# SUPPLIED TEXT:

····················

The thought process behind this approach is to find the area of the rectangle possible considering each bar as the bar with minimum height. Now, how will we do this? How to make each bar of minimum height. We can do this if we know which the first bar on the left side of that bar is having less height and similarly which the first bar on the right side is having less height. By finding those first lefts and right bars with smaller height than the current bar, we can make a rectangle where the height will be the height of that current bar. We can compare the area of this rectangle with the global max area and if the value of this area is greater than the global max, we can update our global max. Now, one more thing how can we find the first bar on the left and right side of the current bar with a smaller height(w.r.t. current bar). To solve this problem, we will use stack and we will call these two smaller bar (on left and right) as leftSmaller and rightSmaller.We will add the first bar’s index to the stack and will start iterating the array arr. If we encounter index whose corresponding heights are greater than the current top of the stack, we will keep adding the them to the stack. At any time, if we get an index for which the height is smaller than the height at the current top, we will start popping the indices out until we get an index whose height is greater or equal to the current index(to be pushed in). For each popped index we will calculate the area and compare this area with the global max.

····················

According to the supplied text on finding the largest rectangle among bars, which data structure is used to find the first smaller bars on the left and right of the current bar?

····················

DFT results

non-polar orthorhombic (Pbcn) HfO2 with Te on 6.25% of the cation sites, stress-free, one quasi-random Hf30Te2O64 cell / r²SCAN+rVV10 (remark: not checked against measurements) / computed band gap (counting any defect levels): 3.81 eV
heavily aluminum-doped 4H-SiC (P6_3mc) with 1.56% silicon-site substitution (7.6×10²⁰ cm⁻³), neutral dopant in a periodic supercell, hexagonal site with 4 C neighbors, undoped r2SCAN lattice parameters, 3m site symmetry, without SOC / TASK on r²SCAN geometries (remark: not checked against measurements; another form is close in energy, and other methods may prefer it) / number of free holes per dopant: 1
F on O's site in amorphous In-Ga-Zn oxide (In:Ga:Zn = 2:1:2), at an O site originally bonded to Ga at 1.94 Å, Zn at 1.98 Å, Zn at 1.99 Å, In at 2.22 Å / HSE06 (relaxed in HSE06) (remark: a learned potential made the glass; not checked against measurements; one site in one model) / reaction energy of filling the O vacancy (negative if favourable) (from ½F2, charge 0 when empty and +1 when filled, Fermi level at the conduction band minimum): -4.85 eV
4H-SiC (000-1) surface with the remaining sites H-covered, reaction CH3* → CH2* + H* (decomposition of an adsorbed fragment; the group's H moves to a surface C atom that is two bonds from its site) at two neighbouring top atoms (C-CH3 and bare C), 0.98 nm² surface cell / r²SCAN+rVV10 (remark: this method missed its lab check on barriers) / activation barrier: 1.34 eV / reverse barrier: 1.52 eV
amorphous Ga2O3, O atom (bonded to 3 Ga at 1.86 to 1.97 Å), quenched structure 1, no defects / DFT-r2SCAN (remark: such values missed their lab check; a learned potential made the glass) / quadrupole coupling C_Q of ¹⁷O: 3.75 MHz / field-gradient asymmetry η: 0.73
gas-phase dissociation SiMeF2 → SiMeF + F / CCSD(T)//ωB97X-D3(BJ) (remark: not checked against measurements) / bond dissociation energy at 0 K: 5.17 eV
InGaZnO4 (amorphous, quench rate = 3 K/ps), Zn atom (bonded to 4 O at 1.92 to 2.09 Å), quenched structure 2, no defects / HSE06 on r²SCAN geometries (remark: such values missed their lab check; a learned potential made the glass) / quadrupole coupling C_Q of ⁶⁷Zn: 23.6 MHz
Ta at the Σ5 (001) twist grain boundary in bcc Mo, substituting for Mo, 1.01 solute atoms per nm² / r²SCAN + Landauer transport (remark: this method missed its lab check on pure metals' clean boundaries; may not be converged) / specific resistance added to the clean boundary's: 0.010 fΩ m² / specific resistance: 1.13 fΩ m² / mean electron reflection probability: 58.3 % / Landauer conductance per area: 0.5157 ×10¹⁵ S/m²
hydroxylated monoclinic HfO2(-111), with 2.3 terminal OH and 2.3 bridging OH per nm², Hf atom (in C12H15HfO; bonded to O and 10 C, and to O of the surface) of the adsorbed product of the step O-Hf(MeCp)2(OMe)* + H2O → O-Hf(MeCp)2(OH)* + MeOH (earlier: Hf(MeCp)2Me(OMe) binds at O-H and loses Me as CH4), coverage 0.76 per nm² / r²SCAN ΔSCF on r²SCAN+rVV10 geometries (remark: its lab check passed, but had no case like this; its calibration, in a metal, may not carry over; the product may have lower forms; less sure for a transition metal in a compound) / core-level Hf 4f7/2 binding energy (from the vacuum level of the adsorbate-free surface, calibrated to one measured line): 21.30 eV
the reaction CCO* → CO* + C* on Ir(111) / rev-vdW-DF2 (remark: this method missed its lab check) / activation barrier from the adsorbed reactant: 0.49 eV
wurtzite ZnO (P63mc), Al on Zn's site next to Li on Zn's site, charge 0, atom: Li with 4 O at 1.94 to 2.10 Å, part of the defect / r²SCAN ΔSCF (remark: such values missed their lab check, which had only other elements) / core-level Li 1s binding-energy shift (relative to Li on Zn's site at charge -1): 0.58 eV / initial-state part of the Li 1s shift (relative to Li on Zn's site at charge -1): 0.55 eV / final-state (screening) part of the Li 1s shift (relative to Li on Zn's site at charge -1): 0.03 eV
gas-phase dissociative ionization e⁻ + GeEtCl3 → GeEtCl2 + Cl⁺ + 2 e⁻ / PBE0-D3(BJ)//ωB97X-D3(BJ) (remark: not checked against measurements) / thermochemical threshold energy at 0 K: 16.93 eV
H/Si0.5Ge0.5(100)-(2×1) with two H per dimer, one on each atom, O atom (bonded to 2 Si of the surface) of reacted MoO2Cl2 (split into Cl2HMoO (with H from the slab, on Ge) and O (on Si)), surface coverage 0.82 nm⁻² / HSE06 ΔSCF on r²SCAN+rVV10 geometries (remark: not checked against measurements; one random arrangement of the alloy; other products may be lower) / core-level O 1s binding-energy shift (relative to O bonded to Mo in gaseous MoO2Cl2): -2.79 eV
gas-phase reaction Co(thd)3 → Co(thd)2 + thd, thd: 2,2,6,6-tetramethyl-3,5-heptanedionato / ωB97M(2)//PBE0-D3(BJ) (remark: not checked against measurements; the functionals disagree widely) / bond dissociation enthalpy at 298 K: 298.0 kJ/mol
a-InGaZnO (In:Ga:Zn = 1:3:2), In atom (bonded to 5 O; 3.90 Å from the defect) at interstitial H (charge -1; as H on metal; nearest metals In at 1.7 Å, Zn at 1.9 Å, Ga at 2.3 Å, Ga at 2.9 Å and In at 3.3 Å) / DFT-r2SCAN (remark: such values missed their lab check, which had only other elements; a learned potential made the glass; usually not the lowest form at this charge; the sign means little, as η is near 1) / quadrupole coupling C_Q of ¹¹⁵In: -195 MHz / field-gradient asymmetry η: 0.92
free-standing (011) slab of polar orthorhombic (Pca21) Hf0.5Zr0.5O2 with 8 cation layers, polar axis c, Hf and Zr in alternate planes, at +1.5% biaxial strain, bare, faces named by its polarization as cut / r²SCAN+rVV10 (remark: not checked against measurements; the film left that phase as it relaxed, and what it became depends on the search) / mean cation Bader charge in cation layer 1 (counted from the polarization's positive face): 2.61 e / mean cation Bader charge in cation layer 2 (counted from the polarization's positive face): 2.64 e / mean cation Bader charge in cation layer 3 (counted from the polarization's positive face): 2.65 e / mean cation Bader charge in cation layer 4 (counted from the polarization's positive face): 2.66 e / mean cation Bader charge in cation layer 5 (counted from the polarization's positive face): 2.66 e / mean cation Bader charge in cation layer 6 (counted from the polarization's positive face): 2.65 e
amorphous Al2O3 (7.2 F nm⁻²), reaction Al* + 3 F* + CH4(g) → Al vacancy + AlF2(CH3)(g) + HF(g) at a top Al atom (originally bonded to 2 O and 2 F), 1.11 nm² surface cell / HSE06-D3(BJ)//r²SCAN+rVV10 (remark: r2SCAN+rVV10 missed its lab check on which materials etch; one patch of a glass that a learned potential made; the surface is metastable, as it has a lower form) / overall reaction energy per atom removed: 4.84 eV
substitutional O at the Ta site 0.8 Å below the Si-terminated TaSi2(10-12) surface, O does not stay on-site when relaxed / RPBE on rescaled rev-vdW-DF2 geometries (remark: the same calculation in rev-vdW-DF2 missed its lab check on pure metals; a host atom moved far off its site; metastable, as a structure with a displaced host atom lies lower) / substitution energy (O taken from gaseous H2O minus H2, Ta returned to solid Ta): 1.99 eV / segregation energy (from the like site 4.2 Å deep, negative if this site is favored): -2.33 eV
orthorhombic Ni3Sn (Pmmn, no. 59), cell chosen so that a < b / DFT-PBEsol (remark: not checked against measurements) / ballistic conductance per area (across the (001) plane): 0.757 ×10¹⁵ S/m² / ballistic conductance per area (across the (100) plane): 0.780 ×10¹⁵ S/m² / ballistic conductance per area (across the (010) plane): 0.681 ×10¹⁵ S/m² / ballistic conductance per area (across the (110) plane): 0.767 ×10¹⁵ S/m² / ballistic conductance per area (across the (101) plane): 0.818 ×10¹⁵ S/m² / ballistic conductance per area (across the (011) plane): 0.703 ×10¹⁵ S/m²
amorphous Si2N2O with 1.7 NH2, 3.4 OH and 3.4 NH per nm², surface Si atom (bonded to O and 3 N; 3.4 Å below the surface's top heavy atom; one of 3 alike) / HSE06 ΔSCF on r²SCAN+rVV10 geometries (remark: its lab check passed, but had no case like this; one small patch, and a learned potential made the glass; the surface is metastable, as it has a lower form) / core-level Si 2p3/2 binding energy (from the vacuum level, calibrated to one measured line): 106.59 eV / core-level Si 2p3/2 binding-energy shift (relative to the substrate's own line): -0.12 eV
amorphous SiO2/amorphous InGaZnO4 heterostructure, O atom (bonded to 2 Ga at 1.94 to 2.12 Å, 1 Zn at 2.05 Å and 1 In at 2.18 Å; 6.6 Å into the amorphous InGaZnO4 from the interface) in a stack / PBEsol ΔSCF on HSE06 geometries (remark: atoms' shifts narrowly missed their lab check; one small model of the interface) / core-level O 1s binding-energy shift (relative to the mean line inside the amorphous InGaZnO4): 0.30 eV / initial-state part of the O 1s shift (relative to the mean line inside the amorphous InGaZnO4): 0.32 eV / final-state (screening) part of the O 1s shift (relative to the mean line inside the amorphous InGaZnO4): -0.02 eV
TiF4 adsorbate on a Si/Ti-terminated (131) slab of C54-type TiSi2 (bulk axes a < b < c) / rev-vdW-DF2 (remark: this method missed its lab check on binding energies; some starts fell apart, so it may be short-lived) / harmonic free energy of adsorption at 10 Pa (200 °C): -1.30 eV / harmonic free energy of adsorption at 10 Pa (300 °C): -1.05 eV / harmonic free energy of adsorption at 10 Pa (400 °C): -0.80 eV
rock-salt Al0.75Sc0.25N doped with 12.5 at.% In (cation basis), zero stress, one Al30Sc12In6N48 special quasirandom structure (SQS) / HSE06 on r²SCAN+rVV10 geometries (remark: not checked against measurements) / highest filled level relative to the wurtzite phase's (aligned at the anions): 0.97 eV / lowest empty level relative to the wurtzite phase's (aligned at the anions): -0.16 eV
the reaction SiH3SiH2SiH2* → SiH3SiH2* + SiH2* on Si-terminated MnP-type RhSi(011) (axes b < a < c) / harmonic transition-state theory on r²SCAN+rVV10//rev-vdW-DF2 (remark: the same calculation in rev-vdW-DF2 missed its lab check on barriers; the saddle has no imaginary mode on a rigid slab) / log10 of the forward rate constant in s⁻¹ (200 °C): 5.8 / log10 of the forward rate constant in s⁻¹ (300 °C): 7.1 / log10 of the forward rate constant in s⁻¹ (400 °C): 8.1
bare Au(111), ordered monolayer of the carboxylic acid C19H38O2 (R-COOH → RCOO* + ½ H2, R = octadecyl), 4.58 molecules per nm², 1 per cell / rev-vdW-DF2 (remark: without the herringbone reconstruction) / number of gauche bonds in the tails: 0 per cell / mean number of bonds to the surface: 2 per molecule / mean bond length from the molecule's O to the surface's Au: 2.23 Å
amorphous In-Ga-Zn oxide (In:Ga:Zn = 2:1:3), In atom (neighbours O at 2.08, 2.12, 2.19, 2.29 and 2.40 Å; nearest metal Zn at 3.35 Å; 4.86 Å from the defect) at an O vacancy (charge +1; the missing O was bonded to 1 Ga and 3 Zn; nearest metals Ga at 1.8 Å, Zn at 1.9 Å, Zn at 2.4 Å, Zn at 2.4 Å and Zn at 3.3 Å) / DFT-r2SCAN (remark: a learned potential made the glass; it may ionize in a larger cell; this form is never the stable one in HSE06) / net s spin on the atom (in its PAW sphere): 0.003 electrons / net p spin on the atom (in its PAW sphere): 0.002 electrons / net d spin on the atom (in its PAW sphere): 0.001 electrons
gaseous Ga(OiPr)2⁺, singlet, cation of: diisopropoxogallium / ωB97X-D3(BJ) / zero-point energy: 5.367 eV
vacant O site in amorphous In–Ga oxide (In:Ga = 1:1), 180-atom supercell, sample 2, EF at the CBM, referenced to ½O2 / HISS (remark: a learned potential made the glass; not checked against measurements; corrected for the glass's own relaxation) / formation energy at the most stable site (charge +2): 3.61 eV
AlF3/α-AlF3(01-12) with one AlF3 unit added, reaction Al(NMe2)* + F* + Ga(NMe2)3(g) → Al(NMe2)2* + GaF(NMe2)2(g) at the added Al atom (originally bonded to 5 F), 1.92 nm² surface cell / RPBE//r²SCAN+rVV10 (remark: not checked against measurements) / reaction energy of the ligand's uptake: 0.56 eV
Y-substituted wurtzite AlN (33.3% cation-site substitution), zero stress, one Al32Y16N48 special quasirandom structure (SQS) / r²SCAN+rVV10 / longitudinal sound speed along c at open circuit: 8.03 km/s
6-atom Sb cluster supported on α-cristobalite SiO2(101) with a single-silanol density of 4.9 nm⁻², lowest-energy structure found, unreacted with the surface / HSE06+D3(BJ)//r²SCAN+rVV10 (remark: the same calculation in r2SCAN+rVV10 missed its lab check) / binding energy per atom against isolated adatoms (positive if bound): 2.13 eV / binding energy per atom against free atoms (positive if bound): 2.43 eV / energy to split into adsorbed clusters of 4 and 2 atoms: 1.36 eV
silicon dangling bond with back bonds to two silicon atoms and one oxygen atom near the interface of HfO2/nitrided SiO2 on (001) silicon, interface 1 (SiO2 on the upper Si(001) face), 0.4 Å into the Si / DFT-HSE06 (remark: one site in one model; this method missed its lab check) / isotropic Si-29 hyperfine coupling of the atom with the most spin (charge state 0): -513.4 MHz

····················

# ANSWER AREA:
A stack.